● Exercise directions
In the forum reply about two intersecting circles, what law is applied to triangles OCD and PCD?

● Source extract
::::
Hello, shane99!

A circle with center $\displaystyle O$ intersects another circle with center $\displaystyle P$ at points $\displaystyle C$ and $\displaystyle D.$

If $\displaystyle \angle COD = 30^o$ and $\displaystyle \angle CPD = 60^o,$

what is the ratio of the area of the circle $\displaystyle O$ to the area of the circle $\displaystyle P$?

Answer: .$\displaystyle 1: (2-\sqrt{3})$ Here's the diagram ... without the circles.

Code:

C
*
R * | *
* | * r
* | *
O * 30° d| 60° * P
* | *
* | * r
R * | *
*
D

The radius of circle $\displaystyle O$ is $\displaystyle R.$

The radius of circle $\displaystyle P$ is $\displaystyle r.$

The ratio of the areas is: .$\displaystyle \text{Ratio} \:=\:\frac{\pi R^2}{\pi r^2} \;=\;\frac{R^2}{r^2}$

Apply the Law of Cosines to $\displaystyle \Delta OCD$ and $\displaystyle \Delta PCD:$

. . $\displaystyle R^2 + R^2 - 2R^2\cos30^o \:=\:d^2 \:=\:r^2 + r^2 - 2r^2\cos60^o$

. . $\displaystyle 2R^2(1-\cos30^o) \;=\;2r^2(1-\cos60^o) \quad\Rightarrow\quad \frac{R^2}{r^2} \;=\;\frac{1-\cos60^o}{1-\cos30^o} $

Therefore: .$\displaystyle \text{Ratio} \;=\;\frac{R^2}{r^2} \;=\;\frac{1 - \frac{1}{2}}{1-\frac{\sqrt{3}}{2}} \;=\;\frac{2}{2}\cdot\frac{1-\frac{1}{2}}{1-\frac{\sqrt{3}}{2}} \;=\; \frac{1}{2-\sqrt{3}} $
::::
● Dataset excerpt
First-principles data

When Ba₃Sc₃Ge₂SbO₁₄ (#150) is calculated with HSE06 hybrid DFT, the theoretical band gap is 5.25 eV. We ran r2SCAN+SOC on ordered Rb₀.₅K₁.₅NaP (#156) and found that its theoretical band gap is 0.74 eV. When Cd₂Zn₄SeS₅ (#1) (uniaxial [001] strain of +2%) is calculated with HLE16, the theoretical band gap is 2.92 eV. When dhcp Pd (uniaxial [112̄0] strain of +0.8%) is calculated with HSE12s, the theoretical band gap is 0.00 eV. Measurements on unstrained Pd (phase not stated) find a band gap of 0 eV (a metal, no gap).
::::
● Output of the exercise
The Law of Cosines.